Thursday, 26 January 2017

Secret Things

This will be short - I've decided to post my note taking here, in part to use the blog more, but also make it more visible to myself. Also, this might not be a revelation to anyone - but it's useful for me.. so.. err.. Gerr'off'my'lawn!

One of the things I've always uneasily tangled with is secret things, such as traps and doors - and the concept of the Gotcha! trap. You see on one hand, i'm a very new school GM, I believe in co-operative play, storytelling, friends just playing a game. On the other hand i'm a firm believer that it wouldn't be D&D if at some stage someone didn't fall down a greased hole with spikes at the bottom. That's a little bit oil and water, if not handled in the right way.

 4e/5e is kind of there with Passive Perception, but I don't like skills lists. Too defining, too much character skill not player. And putting the concept in player hands? #NOPE  So, I've been thinking about random encounters. There's a certain tension and magic in letting the players know that you're checking for random encounters, your pushing their resources, they shouldn't want to fight. So its fun to roll a die and let them know whats going on, under the hood so to speak. That builds uncertainty and apprehension. So, why can't that be the same for Secret Things?

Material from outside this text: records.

First-principles data

Compound  Symmetry  Theory  Formation energy per atom [eV/atom]
monoclinic SnMoSe4  Cm  optPBE-vdW  -0.26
Simulation summary

formula, symmetry, system, method, remark, result
gaseous MoF5, -, partial pressure 10 Pa in 100 Pa of N2, unimolecular rate theory on ωB97M(2)//PBE0-D3(BJ), the same calculation in ωB97M-V missed its lab check on main-group rates; faster routes may be missing, "lg(k_upper / s⁻¹) at 100 °C, one-step unimolecular decomposition, sum over channels -40.9; lg(k_upper / s⁻¹) at 200 °C, one-step unimolecular decomposition, sum over channels -26.7; lg(k_upper / s⁻¹) at 300 °C, one-step unimolecular decomposition, sum over channels -18.9; lg(k_upper / s⁻¹) at 400 °C, one-step unimolecular decomposition, sum over channels -13.6"
zinc blende silicon carbide, -, "V_C-V_Si, 3C polytype, charge +1, spin 3/2, about C3v symmetry, nucleus: Si with 4 C at 1.84 to 1.89 Å, 1.84 Å from the atom with the most spin, mean of 6 alike", HSE06 hybrid DFT, a state with opposed spins is lower; not HSE06's ground state; the isotropic part lacks core polarization, ²⁹Si isotropic hyperfine coupling constant 10.9 MHz; ²⁹Si dipolar hyperfine coupling T (A∥ = a_iso + 2T) 0.21 MHz
the gas-phase reaction [SnH2]2 → 2 SnH2, -, -, r2SCAN-D4//PBE0-D3(BJ), not checked against measurements, dissociation enthalpy ΔH at 298 K 173.1 kJ/mol
Co_2 on clean monoclinic HfO2(-111), -, "putative global minimum, unreacted with the surface", r2SCAN+rVV10, this method missed its lab check, mean adsorption energy per atom relative to free atoms (positive = exothermic) 2.74 eV
TS2 structure on the Sn–O cleavage pathway of Sn(OH)3-OSn(OH)3 (a molecular model of SnO2) reacting with HCl in water, -, "3 further explicit waters, etchant at 1 mol/L, its parts already together, a path on which the metal first binds the new group; at this point: Sn-O breaks", ωB97M-V/SMD//B3LYP-D4, -, bond order (Wiberg) of the Sn–O linkage to the departing fragment 0.05; partial charge on the central Sn from IAO population analysis 1.85 e; net atomic charge of the leaving O from IAO population analysis -0.90 e
"CH4 adsorbed on Si(111), with one H on each top Si atom", -, "coverage 0.87 per nm², intact", CCSD(T)-corrected RPA+rSE//r2SCAN+rVV10, not checked against measurements, Ead (negative values indicate attraction to the surface) -0.08 eV
adsorbed layer of C atoms on Ru(10-15), -, lateral cell area: 1.35 nm², rev-vdW-DF2, the surface itself rearranges, "work function at an adsorbate density of 8.9 nm⁻² 5.45 eV; mean Bader partial charge summed over each adsorbate, at 8.9 adsorbates per square nanometer -0.67 e; work function at an adsorbate density of 12.6 nm⁻² 5.67 eV; mean Bader partial charge summed over each adsorbate, at 12.6 adsorbates per square nanometer -0.65 e; work function at an adsorbate density of 13.3 nm⁻² 5.69 eV; mean Bader partial charge summed over each adsorbate, at 13.3 adsorbates per square nanometer -0.60 e"
solid Sn(C6H11S)4 (C6H11S has SMILES [S-]C1CCCCC1), -, "molecular crystal, space group P42/n, 2 formula units per primitive cell", PBE0-D4//rev-vdW-DF2, the same calculation in rev-vdW-DF2 missed its lab check on differences between like compounds, static sublimation energy without vibrational contributions 155.0 kJ/mol; ΔH_subl at T = 298 K 153.4 kJ/mol; D4 contribution to ΔE_sub (static) 181.2 kJ/mol
SiCl adsorbed on Mo(110) with an Si precoverage of 14.3 nm⁻², -, lateral cell area: 1.12 nm², optB88-vdW//rev-vdW-DF2, the same calculation in rev-vdW-DF2 missed its lab check on clean surfaces, "formation energy taking SiH4(g), HCl(g) and H2(g) as reference states -1.06 eV"
V_O in low-density a-InGaZnO4 (5.24 g/cm³), -, "168-atom cell, configuration 3", r2SCAN + transition-state theory, a learned potential made the glass; not checked against measurements; corrected for the glass's own relaxation, "log10(D [cm²/s]) (q = +2, T = 100 °C) -21.2; log10(D [cm²/s]) (q = +2, T = 200 °C) -16.5; log10(D [cm²/s]) (q = +2, T = 300 °C) -13.5; log10(D [cm²/s]) (q = +2, T = 400 °C) -11.4"
adsorbate-free anatase TiO2(101), -, "etch step *TiF + HF(g) → *TiF-F + H (on 1 O) (HF splitting its H-F bond; once the site has reacted with 1 HF), A = 1.16 nm² per surface cell", RPBE//r2SCAN+rVV10, not checked against measurements; other bonds change too, overall reaction energy of the same dissociative step from non-interacting reactants to the most stable final state found (which may not be bonded as written) 0.20 eV
the gas-phase dissociative electron attachment e⁻ + HfCl(OH) → HfCl⁻ + OH, -, -, ωB97M-V//ωB97X-D3(BJ), not checked against measurements; the spin-orbit correction may lower a closed shell slightly too much, thermochemical threshold at 0 K 5.44 eV
wurtzite-type GaN with scandium substituted on 41.7% of the cation sites, -, "(0001) film, -2% biaxial strain, one Ga28Sc20N48 SQS", HSE06 on r2SCAN+rVV10 geometries, this method missed its lab check, theoretical bandgap energy (counting any defect levels) 4.0 eV
CH2CHCHCCCH2(a) → CH2CCCHCHCH(a) + H(a) on IrAl(110)-Al/Ir, -, -, r2SCAN+rVV10//rev-vdW-DF2, not checked against measurements, ΔE of reaction with adsorbates at infinite separation -0.02 eV
V_Al–O_N complex at the 180° (10-10) domain wall in wurtzite AlN, -, "zigzag inversion domain boundary IDB*, charge state -2, defect at fractional coordinates (0.333, 0.667, 0) and (-0.333, 0.333, 0) of the non-polar parent cell, one defect per 93 Å² of wall", HSE06 on r2SCAN+rVV10 geometries, "not checked against measurements; uncorrected for its images' field, which can attract the wall", defect-to-DW binding energy (positive means attraction) 0.634 eV; absolute energy difference between the two domains 0.000 eV
α-quartz silica, -, "Ge_Si-N_O, charge +1, spin 1, about C1 symmetry, nucleus: O with 2 Si at 1.58 to 1.63 Å, 2.65 Å from the atom with the most spin", HSE06 hybrid DFT, -, ¹⁷O principal hyperfine coupling constant (smallest in magnitude) -0.95 MHz; principal component of A(¹⁷O) with the second-largest magnitude -1.59 MHz; largest-magnitude principal value of the ¹⁷O hyperfine tensor -9.28 MHz; core spin-polarisation contribution to A_iso(¹⁷O) 2.22 MHz
reaction IrCl3(OH)(g) → IrCl2(OH)(g) + Cl(g), -, -, ωB97M-V//ωB97X-D3(BJ), not checked against measurements; a ground state's spin is unsure, BDE at 0 K 2.25 eV
LaRe2Si2, "Imma, orthorhombic", "structure optimized with r2SCAN, axes chosen so that c > b > a", r2SCAN meta-GGA, -, "ballistic-limit conductance per cross-sectional area, current crossing the (001) plane 0.0983 ×10¹⁵ S/m²; ballistic-limit conductance per cross-sectional area, current crossing the (100) plane 0.289 ×10¹⁵ S/m²; ballistic-limit conductance per cross-sectional area, current crossing the (010) plane 0.253 ×10¹⁵ S/m²; ballistic-limit conductance per cross-sectional area, current crossing the (110) plane 0.275 ×10¹⁵ S/m²; ballistic-limit conductance per cross-sectional area, current crossing the (101) plane 0.287 ×10¹⁵ S/m²; ballistic-limit conductance per cross-sectional area, current crossing the (011) plane 0.249 ×10¹⁵ S/m²"
bare (111)-oriented Cu2O surface, -, "ordered monolayer of the alcohol C10H5F17O (R-OH → RO* + H*, R = 1H,1H,2H,2H-perfluorodecyl, H* on a surface anion), 1.61 molecules per square nanometre, with 1 in the computational cell", rev-vdW-DF2, "this kind of calculation missed its lab check; such tilts were far too large; a non-stoichiometric surface may be more stable; protons moved, so the layer isn't quite the equation's product; includes a rearrangement of the surface; the reference surface relaxed to a lower form", chain tilt angle from the surface normal 71 deg
reaction of adsorbed MoO2Cl2 with adsorbed Si to form adsorbed MoO2Cl and adsorbed SiCl on the Si-terminated (110) facet of Mo3Si, -, -, harmonic transition-state theory on r2SCAN+rVV10//rev-vdW-DF2, "the same calculation in rev-vdW-DF2 missed its lab check on barriers; the barrier may be too low, as DFT didn't follow the whole path", "log10 of the forward rate coefficient in s⁻¹ per surface site at 200 °C, for unit coverages of the reactants 4.1; log10 of the forward rate coefficient in s⁻¹ per surface site at 300 °C, for unit coverages of the reactants 5.6; log10 of the forward rate coefficient in s⁻¹ per surface site at 400 °C, for unit coverages of the reactants 6.6; log10 kb (s⁻¹ per site, unit coverages) at 300 °C 4.2"
a-Ga2O3, -, "O atom (bonded to 3 Ga; 2.72 Å from the defect) at interstitial H (charge -1; as H on metal; nearest metals Ga at 1.5 Å, Ga at 3.0 Å, Ga at 3.1 Å, Ga at 3.1 Å and Ga at 3.2 Å)", r2SCAN meta-GGA, "not checked against measurements; a learned potential made the glass; usually not the lowest form at this charge; without the cell's charged background, about 0.2 eV higher per unit of positive charge; with the core hole its sign may differ", "O 1s binding energy shift in the initial-state approximation, relative to the O mean in the pristine film -0.51 eV; O 1s binding energy shift in the initial-state approximation, relative to the same atom without the defect -0.39 eV"
homogeneous gas reaction MoOF4 + CH3OH → Mo(CH3O)(OH)F4 (addition route), -, -, r2SCAN-D4//ωB97X-D3(BJ), not checked against measurements, ΔHr(T = 298 K) -24.8 kJ/mol
"hydroxylated monoclinic ZrO2(-111), with 4.5 bridging OH per nm², carrying the product of O-H* + Ru(tmm)(CO)3 → O-Ru(CO)3(tmm·H)*", -, "reaction Ru(CO)3(tmm·H)* + H2 → Ru(CO)2(tmm·H)(H2)* + CO, 1.33 nm² slab cell, gas phase at 10 Pa", transition-state theory on r2SCAN+rVV10, not checked against measurements; a lower path may exist; the ligand could probably leave far faster unaided, "log10 of the net rate per site in s⁻¹ at 150 °C, ignoring competing reactions -6.8; log10 of the net rate per site in s⁻¹ at 250 °C, ignoring competing reactions -4.4; log10 of the net rate per site in s⁻¹ at 350 °C, ignoring competing reactions -2.7; log10 of the net rate per site in s⁻¹ at 450 °C, ignoring competing reactions -1.6"
free-standing GaS monolayer with Se at the S site, -, -, HSE06 hybrid DFT, "a lower bound, as the guest's own compounds aren't counted; not checked against measurements", "E_form (neutral, Ga-rich, solid Se reservoir) -1.39 eV; E_form (neutral, S-rich, solid Se reservoir) 0.16 eV"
InAlN2 (#156), [0001] axis strained uniaxially by +1%
functional: PBE
volume: 13.3 Å³/atom

CsCl-type LuAu
functional: r²SCAN
volume: 21.6 Å³/atom
observed: volume = 21.35 Å³/atom (diffraction)

HfSnTi2O8 (P2)
functional: PBEsol
volume: 12.6 Å³/atom

Al2TaNbO8 (I-4)
functional: MACE-MPA-0 (machine-learned potential)
volume: 10.0 Å³/atom

Mo3ReS8 (Pmm2)
functional: rev-vdW-DF2
volume: 17.7 Å³/atom

cubic perovskite PbZrO3
functional: PBEsol
volume: 14.1 Å³/atom
observed: PbZrO3 (Pbam): volume = 14.27 Å³/atom (100 K, diffraction)

NbTi3Si2Ge2 (#6), +3% isotropic strain within the (001) plane
functional: PBE
volume: 16.2 Å³/atom

SrHgPCl (#25)
functional: r²SCAN+D3(BJ)-ATM
volume: 27.2 Å³/atom

YScInN3 (#12), at p = 8 GPa
functional: PBEsol
volume: 12.2 Å³/atom

TaSi3C2Ge2 (Pm)
functional: PET-OMat-S (machine-learned potential)
volume: 14.6 Å³/atom

WTiV2O8 (#10), [001] axis strained uniaxially by -1.5%
functional: PBE
volume: 10.6 Å³/atom

TaW4N5 (#166), at p = 8 GPa
functional: PBEsol
volume: 9.9 Å³/atom

K2NiAs2 (#63)
functional: LDA
volume: 24.3 Å³/atom
observed: volume = 26.32 Å³/atom (diffraction)

In8P3As5 (#6), Pm-type order, 46% pairs of dissimilar atoms
functional: SevenNet-0 (machine-learned potential)
volume: 28.2 Å³/atom

CuFeTaO4 (#95)
functional: PBE+U
volume: 12.4 Å³/atom

Sr2PbHfO6 (#225)
functional: PBEsol
volume: 14.4 Å³/atom

CoCuZn4Hg4 (#35), [100] axis strained uniaxially by -2.4%
functional: SevenNet-0 (machine-learned potential)
volume: 20.8 Å³/atom

BaH2GeO4 (#122)
functional: r²SCAN
volume: 12.7 Å³/atom

Sc3Mn3B (#227)
functional: PBE
volume: 16.5 Å³/atom

CdZnSeTe (#156), -1.5% isotropic strain within the (10-10) plane
functional: PET-OMat-S (machine-learned potential)
volume: 29.2 Å³/atom

VP2O7 (P21), -1.2% biaxial strain in the (100) plane
functional: PBE
volume: 12.9 Å³/atom
observed: unstrained VP2O7 (P21): volume = 12.38 Å³/atom (diffraction)

SnPbS2 (#99)
functional: vdW-DF-cx
volume: 25.1 Å³/atom

Na2PtH4 (#139), -1.5% isotropic strain within the (100) plane
functional: PBEsol
volume: 12.5 Å³/atom
observed: unstrained Na2PtH4 (I4/mmm): volume = 13.49 Å³/atom (diffraction)

Cu2ZnTiSe4 (#121), at p = 4 GPa
functional: PBEsol
volume: 20.5 Å³/atom

WMoSiN (R3m), at 1.5 GPa
functional: PBEsol
volume: 12.1 Å³/atom

Ag2CuSn (#6), +1.2% isotropic strain within the (001) plane
functional: SevenNet-0 (machine-learned potential)
volume: 17.9 Å³/atom

A15 V3Ge (Pm-3n), +1.5% uniaxial strain along [001]
functional: PBE
volume: 13.6 Å³/atom
observed: unstrained V3Ge (Pm-3n): volume = 13.65 Å³/atom (diffraction)

ScAlO3 (#161), at p = 2.5 GPa
functional: PET-MAD-S 1.6 (machine-learned potential)
volume: 9.7 Å³/atom
observed: ScAlO3 (Pnma) at ambient pressure: volume = 9.30 Å³/atom (283 K, diffraction)

MgHgSeTe (R3m)
functional: PBEsol
volume: 30.5 Å³/atom

K3SbS4 (#217)
functional: PBE
volume: 30.1 Å³/atom
observed: K3SbS4 (Cmc21): volume = 29.12 Å³/atom (diffraction)

rock-salt ZrC (Fm-3m)
functional: SevenNet-l3i5 (machine-learned potential)
volume: 13.2 Å³/atom
observed: volume = 12.98 Å³/atom (298 K, diffraction)

La4ZnAs4O (#215), +3% isotropic strain within the (001) plane
functional: PBEsol
volume: 25.4 Å³/atom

With a search for surface states (r2SCAN+rVV10), we obtain for ZnBe3Se4 [Pm] (remark: may differ on a face or cut of like energy) a computed part of the gap that surface states fill of 0.37 eV, a computed reach of filled surface states into the gap of 0.22 eV and a computed reach of empty surface states into the gap of 0.14 eV. With a search for surface states (r2SCAN+rVV10), we obtain for La3AsSe3 [R3c] (remark: may differ on a face or cut of like energy) a computed part of the gap that surface states fill of 0.00 eV, a computed reach of filled surface states into the gap of 0.00 eV and a computed reach of empty surface states into the gap of 0.00 eV. Calculations on wurtzite BeSe with a search for surface states (r2SCAN) (remark: may differ on a face or cut of like energy) yield a computed part of the gap that surface states fill of 0.29 eV, a computed reach of filled surface states into the gap of 0.00 eV and a computed reach of empty surface states into the gap of 0.29 eV. Calculations on Si2O3Cl2 [I-42d] with a search for surface states (r2SCAN+rVV10) yield a computed part of the gap that surface states fill of 0.07 eV, a computed reach of filled surface states into the gap of 0.07 eV and a computed reach of empty surface states into the gap of 0.00 eV. With a search for surface states (r2SCAN+rVV10), we obtain for RaIn2Te4 [Cccm] a computed part of the gap that surface states fill of 0.00 eV, a computed reach of filled surface states into the gap of 0.00 eV and a computed reach of empty surface states into the gap of 0.00 eV. Calculations on SrMg2As2 [P-3m1] (face: (0 1 1), atoms: as cut) with a search for surface states (r2SCAN) yield a computed part of the gap that surface states fill of 0.07 eV, a computed reach of filled surface states into the gap of 0.01 eV and a computed reach of empty surface states into the gap of 0.06 eV. Calculations on CuGaW2O8 [P2/c] with a search for surface states (r2SCAN) yield a computed part of the gap that surface states fill of 0.00 eV, a computed reach of filled surface states into the gap of 0.00 eV and a computed reach of empty surface states into the gap of 0.00 eV. Calculations on In2AlP3 [Imm2] with a search for surface states (r2SCAN) (remark: may differ on a face or cut of like energy) yield a computed part of the gap that surface states fill of 0.19 eV, a computed reach of filled surface states into the gap of 0.00 eV and a computed reach of empty surface states into the gap of 0.19 eV. Calculations on BaCu2SiTe4 [P3_121] with a search for surface states (r2SCAN) (remark: may differ on a face or cut of like energy) yield a computed part of the gap that surface states fill of 0.24 eV, a computed reach of filled surface states into the gap of 0.00 eV and a computed reach of empty surface states into the gap of 0.24 eV. With a search for surface states (r2SCAN), we obtain for beta-NaFeO2-type ZnGeN2 (remark: may differ on a face or cut of like energy) a computed part of the gap that surface states fill of 0.23 eV, a computed reach of filled surface states into the gap of 0.15 eV and a computed reach of empty surface states into the gap of 0.08 eV. Calculations on InPO4 [Pmn2_1] with a search for surface states (r2SCAN) yield a computed part of the gap that surface states fill of 0.52 eV, a computed reach of filled surface states into the gap of 0.52 eV and a computed reach of empty surface states into the gap of 0.00 eV. Calculations on Ga3AsSe3 [Pmm2] with a search for surface states (r2SCAN+rVV10) yield a computed part of the gap that surface states fill of 0.00 eV, a computed reach of filled surface states into the gap of 0.00 eV and a computed reach of empty surface states into the gap of 0.00 eV.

AgLi4NBr2 (space group R-3m) by PBEsol+D3(BJ) → ΔHf -0.9 eV per atom
Mg4TeSe3 (space group #221) by TASK → computed smallest valence-to-conduction band gap at the same k-point 3.389 eV
Cd3Se2S (space group #36) by r2SCAN meta-GGA → Γ-point frequency of the computational cell's topmost phonon branch 272.9 1/cm, mixing enthalpy with respect to P63mc CdS and P63mc CdSe 1.909 meV per atom
CdMn2ZrO6 (space group #146) by OFR2 (remark: doubtful: it includes the strain energy of another functional's geometry) → ΔHf -2.2 eV per atom
InScAl3N5 (space group #160), +1.2% uniaxial strain parallel to [0001] by DFT-LDA → computed smallest valence-to-conduction band gap at the same k-point 1.558 eV
La2W4SiGe3C2 (space group #107), -0.8% uniaxial strain parallel to [110] by DFT (PBEsol) → volume per atom 16 Å³ per atom
Hf2N2Te (space group #71) by TASK → computed smallest valence-to-conduction band gap at the same k-point 1.653 eV
ZrSnTi2Te8 (space group #12) by rVV10 → incompressibility 32 GPa
GaAlTeS (space group #156), under biaxial strain of -2.4% in the (0001) plane by PET-OMAD-S+D3(BJ) (machine-learned potential) → strain energy 9.199 meV per atom, avg. in-plane stress (+ = tension) -2.670 GPa
YMgB4 (space group #191), superlattice with 1/1 periodicity by HISS → volume per atom 11 Å³ per atom
Pb4GeTe5 (space group I4/mmm) by r2SCAN meta-GGA → ΔHf -0.4 eV per atom
TiNbRu3Al (space group #38) by DFT (PBEsol) → Debye temperature from elastic constants 496.7 K
Cu3Ni4Ge2 (space group #164) by DFT (PBEsol) → lowest Γ-point phonon frequency excluding acoustic modes (imaginary reported as negative) 84.84 1/cm
Mg4Rh3Ni (space group R-3m) by DFT (PBEsol) → C33 231.4 GPa, C44 52.05 GPa, Poisson's ratio (Hill) 0.286, longitudinal sound speed in the polycrystalline material 5.471 km/s, transverse elastic wave velocity in the polycrystal 2.996 km/s, Debye temperature from elastic constants 408.9 K
ScCuOTe (space group P4/nmm) by DFT (PBEsol) → hole effective mass mh* harmonically averaged over directions 0.402 m₀, Hill-averaged shear modulus GH 39.35 GPa, aggregate Young's modulus Y (VRH) 103.2 GPa, C11 181.3 GPa, C12 55.40 GPa
Ca4Cu3AuGa2 (space group #8) by r2SCAN meta-GGA → density 5.407 g cm⁻³, mean NN distance 2.739 Å, a-axis lattice constant 6.945 Å, lattice constant b 8.969 Å, c 6.958 Å, conventional unit cell angle β 103.1 deg
Sc3RuAg2 (space group #123), +2% uniaxial strain parallel to [001] by DFT (PBEsol) → lowest Γ-point phonon frequency excluding acoustic modes (imaginary reported as negative) 76.70 1/cm
Y2GaAg (space group #225) by HSE06 hybrid DFT → DOS near EF (about ±0.2 eV) 0.475 states/eV per atom, average vF 4.307 10⁵ m/s
In2GaAs3 (space group #156) by r2SCAN meta-GGA (remark: without LO-TO splitting) → top zone-centre optical mode 258 1/cm
Sn2PbSi5 (space group #8) by DFT-LDA → Debye temperature from elastic constants 342.1 K
Hf2Ge (space group #140), -0.5% uniaxial strain parallel to [110] by DFT-LDA → computed band gap Eg 0.0 eV; vs experimental value: unstrained Hf2Ge (I4/mcm): band gap 0 eV (metallic, no gap)
IrNi2MgB (space group P4/mmm) by OFR2 → DOS near EF (about ±0.2 eV) 0.205 states/eV per atom
HgAlSCl (space group #156) by r²SCAN+D3(BJ) → ΔHf -1.1 eV per atom
Sc6Al2CO (space group Fm-3m) by WC → DOS near EF (about ±0.2 eV) 0.482 states/eV per atom
Ga4BAs3Sb2 (space group #160), in the Al4BAs3Sb2 lattice by DFT (PBEsol) → DOS near EF (about ±0.2 eV) 0.067 states/eV per atom
Ti6Al3CN2 (space group #12) by DFT (PBEsol) → ΔHf -1.1 eV per atom
In2PdNi (space group #123) by DFT (PBEsol) → DOS near EF (about ±0.2 eV) 0.401 states/eV per atom, average vF 7.865 10⁵ m/s
Mn3ReGa4Si4 (space group #107) by r2SCAN meta-GGA → ΔHf -0.2 eV per atom
SiC (space group #136), (001) in-plane biaxial strain of +1.6%, no out-of-plane cell relaxation by r2SCAN meta-GGA → mean NN distance 1.874 Å, shortest bond length from Si to its first coordination sphere 1.874 Å, longest Si bond length in the first coordination shell 1.929 Å
SrSn2Te3 (space group P-3m1) by PET-OMAD-S (machine-learned potential) → Hill-averaged shear modulus GH 22.15 GPa, aggregate Young's modulus Y (VRH) 55.83 GPa, C11 66.93 GPa, C12 17.78 GPa, C13 31.55 GPa, C33 53.76 GPa
Ga4Se3S5 (space group #1), under biaxial strain of -1.2% in the (001) plane by optB86b-vdW → computed smallest valence-to-conduction band gap at the same k-point 0.936 eV
KHfO3 (space group C2/m) by DFT (PBEsol) → Hill-averaged shear modulus GH 46.97 GPa, aggregate Young's modulus Y (VRH) 123.3 GPa, Poisson's ratio (Hill) 0.313, longitudinal sound speed in the polycrystalline material 5.240 km/s, transverse elastic wave velocity in the polycrystal 2.735 km/s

DFT results

We ran r²SCAN on orthorhombic Pt₂Cu (Pnma, No. 62) and found that its energy of formation is -0.13 eV/atom. We ran r2SCAN+U+rVV10 on monoclinic KTiVCl₆ (C2/c, No. 15) and found that its energy of formation is -1.89 eV/atom. We ran r²SCAN on monoclinic Pd₂Au₃Ga₂ (C2/m, No. 12) and found that its energy of formation is -0.29 eV/atom. We ran r²SCAN on rhombohedral Ti₂PTe (R3m, No. 160) and found that its energy of formation is -1.01 eV/atom. We ran r²SCAN on monoclinic BaCa₃Zn (P2₁/m, No. 11) and found that its energy of formation is -0.06 eV/atom. We ran r²SCAN on monoclinic Au₇Zn₃Ga (C2/m, No. 12) and found that its energy of formation is -0.10 eV/atom. When monoclinic K₂(HF)₄(HF₂)F (P2₁/c, No. 14) is calculated with r²SCAN, the energy of formation is -2.14 eV/atom. When tetragonal YbOSe (P4/nmm, No. 129) is calculated with r²SCAN, the energy of formation is -2.40 eV/atom. We ran r²SCAN on PaU3S4 (R-3m) and found that its energy of formation is -1.76 eV/atom. We ran r²SCAN on Nb2MnRu3 (P63/mmc) and found that its energy of formation is -0.13 eV/atom. When hexagonal Na₅V₃F₁₂ (P6̄2m, No. 189) is calculated with r2SCAN+U, the energy of formation is -3.06 eV/atom. When monoclinic Ti₂Mo₄In₃C₃ (C2/c, No. 15) is calculated with r²SCAN, the energy of formation is -0.33 eV/atom.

Mg3ZnO4 [Pm-3m], (110) surface by r2SCAN → surface energy 1.61 J/m²
titanium iron aluminum silicide Ti4Fe16AlSi11 [I4/mmm, no. 139], (101) facet, spin polarization neglected by r2SCAN → surface energy 3.11 J/m²
bismuth manganese oxide BiMnO3 [Cc, no. 9], (310) facet by r2SCAN+rVV10 → surface energy 0.62 J/m²
B8 MnO(10-12) surface by r2SCAN+U → surface energy 1.15 J/m²
AlO(NO3) [F-43m, no. 216], (100) facet by r2SCAN → surface energy 0.09 J/m²
Zr4CrCo3As4 [Pm], (10-1) surface by PBEsol → surface energy 1.84 J/m²
Fe7Ge [C2/m], (130) surface by r2SCAN+rVV10 → surface energy 2.73 J/m²
BaMgSbBr [P4/nmm], (103) surface by r2SCAN → surface energy 0.34 J/m²
Al2GeS(001) surface [I-42d, no. 122] by r2SCAN → surface energy 0.98 J/m²
orthorhombic SrZrO3(101) surface [Pnma, no. 62] by r2SCAN → surface energy 1.26 J/m²
Zr2TaNb2Mn6Fe2Al2(001) surface [I-4, no. 82] by r2SCAN → surface energy 2.35 J/m²
Mn2Fe3Ge [P63/mmc], (11-20) surface by r2SCAN → surface energy 1.66 J/m²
Simulation summary

According to RPBE//r2SCAN+rVV10, the reaction O-H* + Si2H6 → O-SiH3* + SiH4 (first ligand exchange) on alpha-cristobalite SiO₂ (101) surface, single silanol coverage 4.9 /nm² (1.63 nm² cell) (remark: r2SCAN+rVV10 missed its lab check on barriers; a lower path may exist) has a forward reaction barrier from the adsorbed state of 1.71 eV, a TS energy vs. separated reactants of 1.96 eV, a barrier for the back reaction of the adsorbed products of 2.52 eV and an overall energy barrier including desorption (largest rise from any state to a later one) of 1.96 eV.

According to RPBE//r2SCAN+rVV10, the etch step (*Si)SiF3 + HF(g) + H2O(g) → *SiH + H2O(g) + SiF4(g) (HF breaking the last Si-Si back bond, with H2O as the proton's relay; once the site has reacted with 2 HF) on dimer-reconstructed Si(100)-(2×1) surface with each dimer atom capped by one H (1.18 nm² cell) (remark: r2SCAN+rVV10 missed its lab check on barriers) has an intrinsic barrier from the adsorbed state of 1.54 eV, an ETS relative to the separated reactants of 1.38 eV and an ETS − E_products(ads) of 2.94 eV.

Here's the idea, every-time the party enters a new space (room, corridor etc) I roll a passive perception check - regardless if a secret thing exist or not. Now that's not a late-gen skill check, no, a simple 1-in-6 chance will do fine. That fits with the roll low aesthetic I've adopted in TBH. If they get a 1, I alert them to the clue that gives away the secret thing. They still have to do all the hard work of searching, testing, teasing out its secrets. Narrative searching is fine, i'll give Advantage if they make a big meal of that, but i'll always use attribute tests to determine how things pan out - that way I can remain completely impartial. Just a referee. Plus whats the point of generating a Wisdom score and not using it?

At least this way there's a very real and obvious Gotcha! safety net in place. The players know its fair and thorough. I didn't get you, the dice gods did.